In the docs there are a few references that reference binary searching.
It's not 100% clear but I assume this is a binary search of the keys in
a BTree node, not that MDB is a bst.
How does MDB provide crash resilience on the free pages?
According to man, free() should only be called on memory from malloc
but I see that you use free on mmaped pages in mdb_dpage_free. There
must be something I'm missing here about this.
Anyway, I have two things I want to work on.
The simple one is when pages are moved from the txn free list to the
env free list (I hope that's correct), it would be good to call
madvise(MADV_REMOVE) on the data section.
The reason for this is that the madvise call will allow supported
filesystems to hole punch the sparse file, allowing space reclamation -
without MDB needing to worry about it!
The much more invasive change I want to work on is page checksumming.

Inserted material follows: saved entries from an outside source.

Relaxed point defects in SrSnN2 (Pna21)

Each is one defect in a periodic cell, named by the atoms that it adds and removes. Nearby atoms may have rearranged, and its site needn't be the most stable one. Unless it was free, the lattice is the bulk crystal's, which may come from another functional.

N in place of one Sr atom (N33Sn16Sr15, charge +3), loosely relaxed in r2SCAN:
64
Lattice="0 0 11.3862 -5.9027 -8.4157 5.6931 5.9027 -8.4157 5.6931" pbc="T T T"
Sr -0.345 -0.955 2.739
N -0.609 -4.917 4.994
N -0.58 -1.336 5.363
Sr 0.257 -7.138 5.722
Sr -3.172 -5.426 5.657
Sr 3.783 -5.429 5.747
Sn 0.189 -3.2 5.819
N 3.044 -9.145 7.879
N -0.033 -3.374 7.898
N -2.797 -9.279 8.04
N 0.604 -7.018 8.266
N -2.427 -5.622 8.254
N 3.622 -5.515 8.334
Sr -0.293 -0.898 8.401
Sr -0.219 -9.431 8.566
Sn -0.416 -5.261 8.603
Sr 2.72 -11.573 8.667
Sn 2.623 -7.261 8.712
Sr -3.323 -11.682 8.792
Sn -3.303 -7.401 8.804
N 0.21 -13.396 10.603
N -0.306 -4.998 10.68
N 2.783 -7.586 10.751
N -3.1 -7.683 10.958
N -0.625 -9.768 11.068
N 2.421 -11.248 11.187
Sr -2.794 -5.104 11.178
N -0.118 -0.769 11.197
N -3.592 -11.489 11.277
Sr 0.262 -7.372 11.37
Sr 3.488 -5.258 11.395
Sn 0.385 -11.52 11.453
Sn -2.635 -9.651 11.527
Sn 3.307 -9.418 11.519
Sn 0.497 -3.467 11.628
N 0.186 -11.836 13.497
Sn -3.324 -7.311 13.519
N -2.789 -9.261 13.62
N 3.148 -9.096 13.586
N 0.108 -3.405 13.602
N -2.429 -5.532 13.77
N 0.565 -7.015 13.921
Sr 2.724 -11.525 14.027
N 3.632 -5.491 13.999
Sr -3.38 -11.666 14.114
N 0.603 -15.524 14.171
Sr -0.304 -9.458 14.246
Sn -0.232 -13.65 14.341
Sn 2.604 -7.257 14.309
Sn -0.461 -5.288 14.359
N -0.001 -13.303 16.387
N 2.629 -7.508 16.388
N 2.391 -11.105 16.618
N -3.967 -8.04 16.67
Sr 0.193 -15.792 16.833
N -3.515 -11.365 16.782
N -5.033 -8.541 16.784
N -0.579 -9.615 16.854
Sn 0.397 -11.493 17.197
Sn 2.892 -9.265 17.252
Sn -2.513 -9.737 17.463
N 0.269 -11.784 19.227
N 0.587 -15.442 19.292
Sn -0.202 -13.666 19.989

N in place of one Sr atom (N33Sn16Sr15, charge -1, atomic moments summing to 1.3 μB), loosely relaxed in r2SCAN:
64
Lattice="0 0 11.3862 -5.9027 -8.4157 5.6931 5.9027 -8.4157 5.6931" pbc="T T T"
Sr -0.267 -0.87 2.413
N -0.387 -4.97 5.008
N -0.601 -1.386 5.122
Sr 0.155 -7.326 5.691
Sr 3.501 -5.466 5.703
Sr -2.912 -5.443 5.715
Sn 0.232 -3.168 5.775
N -2.899 -9.231 7.858
N 3.003 -9.198 7.856
N -0.012 -3.36 7.859
N 0.539 -7.06 8.24
N -2.414 -5.575 8.236
N 3.536 -5.569 8.303
Sr -0.305 -9.498 8.409
Sr -3.33 -11.605 8.625
Sn -0.396 -5.253 8.632
Sr 2.837 -11.557 8.673
Sn -3.284 -7.393 8.71
Sn 2.558 -7.367 8.678
Sr -0.186 -0.916 8.807
N 0.174 -13.379 10.624
N -2.938 -7.707 10.748
N 2.671 -7.65 10.74
N -0.207 -5.016 10.695
N -0.639 -9.851 10.955
N -3.566 -11.447 11.181
N 2.431 -11.275 11.24
N -0.681 -1.393 11.182
Sr 0.173 -7.423 11.35
Sr -2.703 -5.253 11.326
Sr 3.184 -5.256 11.385
N 0.179 -14.388 11.452
Sn -2.635 -9.596 11.502
Sn 3.38 -9.425 11.499
Sn 0.278 -3.187 11.497
Sn 0.427 -11.418 11.625
N -2.794 -9.281 13.539
N 0.143 -11.832 13.625
N 3.335 -9.119 13.559
N 0.195 -3.459 13.563
N -2.348 -5.554 13.806
N 0.589 -7.094 13.876
Sr -3.388 -11.661 14.1
Sr 2.775 -11.522 14.148
N 3.608 -5.542 14.051
Sn -3.187 -7.382 14.271
Sn 2.599 -7.373 14.341
Sn -0.362 -5.291 14.339
N 0.602 -15.487 14.379
Sn -0.338 -13.691 14.444
Sr -0.435 -9.439 14.486
N -2.501 -7.719 16.191
N 2.58 -7.677 16.388
N -0.27 -13.41 16.535
N -3.618 -11.272 16.67
N 2.337 -11.292 16.678
Sr 0.369 -15.908 16.951
N -0.589 -9.832 17.025
Sn -2.657 -9.506 17.189
Sn 3.203 -9.471 17.179
Sn 0.38 -11.613 17.273
N 0.369 -11.902 19.354
N 0.722 -15.515 19.466
Sn -0.233 -13.777 19.845

N in place of one Sr atom (N33Sn16Sr15, charge -3), loosely relaxed in r2SCAN:
64
Lattice="0 0 11.3862 -5.9027 -8.4157 5.6931 5.9027 -8.4157 5.6931" pbc="T T T"
Sr -0.081 -1.017 2.461
N -0.512 -4.868 4.996
N -0.671 -1.312 5.115
Sr 0.268 -7.2 5.619
Sr -2.99 -5.341 5.692
Sn 0.158 -3.092 5.771
N -3.077 -9.204 7.868
N 3.188 -9.107 7.856
N -0.046 -3.352 7.857
N 0.293 -11.745 7.978
N 0.538 -7.033 8.203
N -2.477 -5.512 8.222
Sr -0.539 -9.359 8.335
N 3.58 -5.554 8.389
Sn -0.448 -5.242 8.611
Sn -3.409 -7.314 8.655
Sn 2.556 -7.318 8.697
Sr -3.136 -11.68 8.817
Sr 2.704 -11.459 8.762
Sr -0.039 -0.885 8.834
N 0.303 -13.337 10.664
N -3.167 -7.595 10.702
N -0.332 -5.078 10.684
N 2.635 -7.571 10.767
N -0.751 -9.773 10.921
N -3.698 -11.257 11.183
N -0.601 -1.51 11.229
N 2.329 -11.137 11.309
Sr -2.832 -5.181 11.313
Sr 0.198 -7.421 11.441
Sr 3.281 -5.173 11.354
Sn 0.272 -11.463 11.529
Sn -2.74 -9.451 11.474
Sn 3.333 -9.345 11.548
Sn 0.408 -3.344 11.454
Sr -0.944 -15.106 11.832
N -2.926 -9.166 13.515
N 0.458 -3.556 13.52
N 0.06 -11.675 13.62
N 3.41 -9.027 13.6
Sr -3.346 -11.726 13.808
N -2.34 -5.438 13.763
N 3.68 -5.522 13.873
N 0.609 -7.092 14.031
N 0.483 -15.334 14.099
Sr 2.699 -11.405 14.091
Sn -3.25 -7.247 14.272
Sn -0.36 -5.247 14.349
Sn 2.688 -7.27 14.394
Sn -0.338 -13.495 14.521
Sr -0.644 -9.364 14.576
N -2.495 -7.616 16.16
N 2.804 -7.61 16.434
N -3.588 -11.309 16.475
N -0.13 -13.309 16.56
N 2.294 -11.203 16.663
Sr 0.233 -15.805 16.976
N -5.506 -8.795 16.985
N -0.751 -9.698 17.061
Sn -3.126 -9.353 17.13
Sn 3.216 -9.465 17.191
Sn 0.3 -11.435 17.306
N 0.697 -15.363 19.418
Sn -0.205 -13.634 20.052

N in place of one Sr atom (N33Sn16Sr15, charge +2, atomic moments summing to 0.7 μB), loosely relaxed in r2SCAN:
64
Lattice="0 0 11.3862 -5.9027 -8.4157 5.6931 5.9027 -8.4157 5.6931" pbc="T T T"
Sr -0.258 -0.952 2.726
N -0.563 -4.979 5.014
N -0.521 -1.351 5.34
Sr -3.19 -5.524 5.608
Sr 0.385 -7.187 5.738
Sn 0.2 -3.233 5.822
N 3.142 -9.124 7.869
N -0.024 -3.383 7.901
N -2.888 -9.274 8.05
N -2.418 -5.633 8.249
N 0.625 -7.026 8.311
N 3.628 -5.503 8.344
Sr -0.195 -0.878 8.438
Sr -0.296 -9.407 8.523
Sr 2.773 -11.534 8.648
Sn -0.41 -5.266 8.629
Sn 2.664 -7.282 8.708
Sr -3.35 -11.717 8.755
Sn -3.32 -7.383 8.829
N 0.245 -13.349 10.581
N -0.333 -4.97 10.699
N 2.866 -7.58 10.755
N -3.118 -7.673 10.997
N -0.61 -9.735 11.053
N 2.463 -11.243 11.186
Sr -2.814 -5.063 11.193
N -0.378 -1.213 11.225
N -3.572 -11.503 11.26
Sr -2.055 -13.826 11.442
Sn 0.422 -11.483 11.441
Sr 0.329 -7.337 11.362
Sr 3.472 -5.219 11.407
Sn -2.628 -9.66 11.521
Sn 3.375 -9.423 11.519
Sn 0.408 -3.349 11.603
N 0.196 -11.8 13.485
Sn -3.318 -7.3 13.457
N -2.817 -9.267 13.613
N 3.254 -9.086 13.58
N 0.096 -3.427 13.615
N -2.406 -5.545 13.801
N 0.61 -7.04 13.929
Sr 2.76 -11.518 14.008
N 3.666 -5.483 13.99
Sr -3.387 -11.681 14.127
N 0.591 -15.474 14.223
Sr -0.337 -9.442 14.265
Sn 2.658 -7.267 14.324
Sn -0.233 -13.596 14.361
Sn -0.425 -5.307 14.361
N -0.013 -13.227 16.404
N 2.743 -7.511 16.391
N 2.397 -11.053 16.607
N -4.324 -8.276 16.716
Sr 0.125 -15.759 16.833
N -3.543 -11.408 16.797
N -5.52 -8.574 16.771
N -0.695 -9.563 16.877
Sn 0.404 -11.395 17.196
Sn 3.187 -9.278 17.214
Sn -2.673 -9.69 17.429
N 0.602 -15.395 19.248
N 0.318 -11.735 19.226
Sn -0.172 -13.621 19.967

N in place of one Sr atom (N33Sn16Sr15, charge -2, atomic moments summing to 0.6 μB), loosely relaxed in r2SCAN:
64
Lattice="0 0 11.3862 -5.9027 -8.4157 5.6931 5.9027 -8.4157 5.6931" pbc="T T T"
Sr -0.12 -1.001 2.602
N -0.542 -4.85 4.978
N -0.649 -1.292 5.182
Sr 0.236 -7.171 5.62
Sr -3.016 -5.354 5.697
Sn 0.169 -3.104 5.771
N -3.058 -9.21 7.846
N 3.19 -9.118 7.873
N -0.018 -3.359 7.858
N 0.279 -11.76 7.974
N 0.54 -7.041 8.211
N -2.461 -5.513 8.228
Sr -0.507 -9.374 8.371
N 3.588 -5.568 8.379
Sn -3.397 -7.317 8.637
Sn -0.431 -5.243 8.612
Sn 2.553 -7.323 8.713
Sr -0.054 -0.911 8.716
Sr -3.163 -11.686 8.794
Sr 2.69 -11.492 8.765
N 0.294 -13.336 10.664
N -3.167 -7.602 10.683
N -0.283 -5.056 10.682
N 2.648 -7.574 10.777
N -0.739 -9.761 10.941
N -3.691 -11.265 11.166
N -0.621 -1.44 11.235
N 2.332 -11.141 11.314
Sr -2.786 -5.187 11.292
Sr 3.288 -5.179 11.344
N 0.254 -0.38 11.288
Sr 0.205 -7.406 11.432
Sn 0.273 -11.462 11.526
Sn -2.738 -9.456 11.464
Sn 0.435 -3.321 11.462
Sn 3.331 -9.349 11.562
Sr -1.062 -15.017 11.837
N -2.93 -9.176 13.508
N 0.385 -3.498 13.523
N 0.052 -11.69 13.616
N 3.392 -9.038 13.622
N -2.354 -5.452 13.75
Sr -3.319 -11.73 13.801
N 3.673 -5.528 13.868
N 0.493 -15.348 14.049
N 0.605 -7.067 14.009
Sr 2.672 -11.425 14.085
Sn -3.243 -7.261 14.267
Sn -0.38 -5.237 14.335
Sn 2.672 -7.266 14.392
Sn -0.326 -13.513 14.515
Sr -0.606 -9.355 14.524
N -2.467 -7.624 16.15
N 2.751 -7.597 16.439
N -3.566 -11.273 16.493
N -0.125 -13.327 16.55
N 2.302 -11.214 16.672
Sr 0.256 -15.785 17.009
N -0.688 -9.707 17.04
Sn -2.887 -9.397 17.137
Sn 3.131 -9.441 17.211
Sn 0.317 -11.469 17.308
N 0.684 -15.393 19.466
Sn -0.217 -13.645 20.06

N in place of one Sn atom (N33Sn15Sr16, charge +1), loosely relaxed in r2SCAN:
64
Lattice="0 0 11.3862 -5.9027 -8.4157 5.6931 5.9027 -8.4157 5.6931" pbc="T T T"
Sr -0.472 -1.025 2.824
N 2.875 -7.511 5.083
N -0.4 -4.958 5.064
N -0.851 -1.368 5.402
Sr 0.315 -7.341 5.687
Sr -2.841 -5.3 5.743
Sr 3.445 -5.079 5.69
Sn 0.179 -3.146 5.84
N -2.607 -9.262 7.857
N 2.972 -9.181 7.889
N 0 -3.362 7.913
N 0.564 -7.037 8.26
N -2.41 -5.588 8.286
N 3.614 -5.504 8.255
Sr -3.396 -11.564 8.497
Sr 2.665 -11.595 8.643
Sr -0.181 -9.536 8.615
Sr -0.483 -0.972 8.563
Sn -3.184 -7.469 8.653
Sn 2.586 -7.292 8.66
Sn -0.396 -5.251 8.675
N -2.836 -7.809 10.72
N 2.668 -7.578 10.74
N -0.233 -4.957 10.736
N 0.106 -13.009 10.948
N -3.691 -11.312 11.099
N 1.907 -11.357 11.239
N -0.317 -10.308 11.186
N -0.583 -1.275 11.163
Sr 0.312 -15.776 11.34
Sr -2.698 -5.237 11.333
Sr 0.207 -7.31 11.403
Sr 3.468 -5.246 11.376
Sn 0.291 -3.133 11.536
N 0.464 -11.631 11.608
Sn -2.473 -9.703 11.55
Sn 3.026 -9.438 11.562
N 0.291 -11.839 13.072
N -2.684 -9.258 13.579
N 2.95 -9.137 13.623
N 0.031 -3.395 13.594
N 0.664 -15.592 13.931
N -2.422 -5.579 13.904
N 0.598 -7.007 13.975
Sr 2.673 -11.603 14.15
Sr -0.161 -9.504 14.118
N 3.645 -5.443 14.064
Sn -0.209 -13.702 14.164
Sr -3.42 -11.589 14.287
Sn -3.262 -7.415 14.351
Sn 2.621 -7.241 14.413
Sn -0.425 -5.247 14.385
N 0.073 -13.381 16.213
N -3.156 -7.7 16.414
N 2.428 -11.219 16.673
N -0.564 -9.774 16.656
N -3.549 -11.353 16.869
Sr 0.457 -15.879 17.018
Sn 0.428 -11.527 17.11
Sn -2.57 -9.527 17.18
Sn 3.268 -9.413 17.208
N 0.309 -11.841 19.148
N 0.583 -15.452 19.691
Sn -0.214 -13.549 20.12

N in place of one Sn atom (N33Sn15Sr16, charge +3), loosely relaxed in r2SCAN:
64
Lattice="0 0 11.3862 -5.9027 -8.4157 5.6931 5.9027 -8.4157 5.6931" pbc="T T T"
Sr -0.445 -1.091 2.861
N -0.567 -4.856 4.999
N 2.788 -7.54 5.12
N -0.571 -1.27 5.462
Sr 0.226 -7.223 5.614
Sr -2.995 -5.253 5.731
Sn 0.226 -3.194 5.845
N -2.798 -9.231 7.826
N 2.98 -9.23 7.933
N 0.086 -3.394 7.891
N 0.507 -7.059 8.206
Sr -0.304 -9.432 8.313
N 3.539 -5.6 8.271
N -2.433 -5.543 8.281
Sr 2.61 -11.667 8.391
Sr -3.324 -11.608 8.475
Sn -3.236 -7.413 8.633
Sn 2.514 -7.346 8.623
Sn -0.389 -5.26 8.645
Sr -0.364 -1.03 8.625
N 0.268 -13.7 10.658
N -2.849 -7.724 10.692
N 2.576 -7.577 10.722
N -0.185 -4.966 10.698
N 0.973 -10.57 11.042
N -0.05 -9.988 11.039
N -3.597 -11.373 11.083
N 2.069 -11.038 11.054
N -0.673 -1.352 11.137
Sr -2.643 -5.216 11.259
Sr -2.221 -13.592 11.404
Sr 3.24 -5.231 11.381
Sr 0.443 -16.002 11.518
Sr 0.132 -7.27 11.457
Sn 0.294 -3.14 11.512
Sn -2.949 -9.52 11.566
Sn 3.45 -9.102 11.645
N 0.161 -11.994 13.528
N -2.69 -9.245 13.555
N 3.032 -9.168 13.634
N 0.123 -3.427 13.565
N -2.381 -5.596 13.757
N 0.55 -7.057 14.031
N 3.587 -5.546 13.972
N 0.603 -15.61 14.116
Sr -3.322 -11.666 14.231
Sr 2.619 -11.591 14.272
Sr -0.23 -9.542 14.257
Sn -3.226 -7.365 14.342
Sn -0.427 -5.24 14.343
Sn -0.34 -13.79 14.357
Sn 2.578 -7.283 14.458
N -0.162 -13.391 16.405
N -3.031 -7.65 16.381
N -3.576 -11.282 16.763
N 2.347 -11.268 16.807
N -0.546 -9.733 16.816
Sr 0.454 -15.716 17.009
Sn 0.329 -11.563 17.207
Sn -2.587 -9.511 17.151
Sn 3.212 -9.425 17.241
N 0.148 -11.867 19.264
N 0.644 -15.541 19.578
Sn -0.281 -13.724 20.031

N in place of one Sn atom (N33Sn15Sr16, charge -1), loosely relaxed in r2SCAN:
64
Lattice="0 0 11.3862 -5.9027 -8.4157 5.6931 5.9027 -8.4157 5.6931" pbc="T T T"
Sr -0.555 -1.091 2.784
N -0.482 -4.823 5.01
N -0.808 -1.401 5.366
Sr -3.015 -5.216 5.587
Sr 0.254 -7.16 5.662
Sn 0.313 -3.129 5.815
N -2.712 -9.209 7.82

Basically there are 4 cases I have in mind
* No checksumming (today)
* Metadata checksumming only
* Metadata and data checksumming
These could be used in these scenarios:
* write checksums but don't verify them at run time
* write checksums, and only verify metadata on read (possibly a good
default option)
* write checksums, and verify metadata and data on read (slowest, but
has strong integrity properties for some applications)
And in all cases I want to add an "mdb_verify" command that would
assert all of these are also correct offline.
There are a few reasons for this
* Hardware is unreliable. Ram, disk, cables, even cpu cache memory can
all exhibt bit flips and other data loss. Changing a bit in a pointer
can cause damage to any datastructure, and flows on to crashes or
silent corruption
* Software is never perfect - checksumming allows detection of over-
writes of data from overflow or other mistakes that we as humans all
make.
I'd opt to use something fast like crc32c (intel provides hardware to
accelerate this with -march=native). The only issue I see is that this
would require an ondisk structure change because the current structs
don't have space for this -and the csums have to be *first*.
http://www.lmdb.tech/doc/group__internal.html#structMDB__page
The checksum would have to be the first value *or* the last value of
the page header, (so that it can be updated without affecting the
result of the checksum). The checksum for the data would have to be
within the header so that this is asserted as correct.
Is this something I should pursue? Would this require a ondisk format
change? Is there something that could be done to avoid this?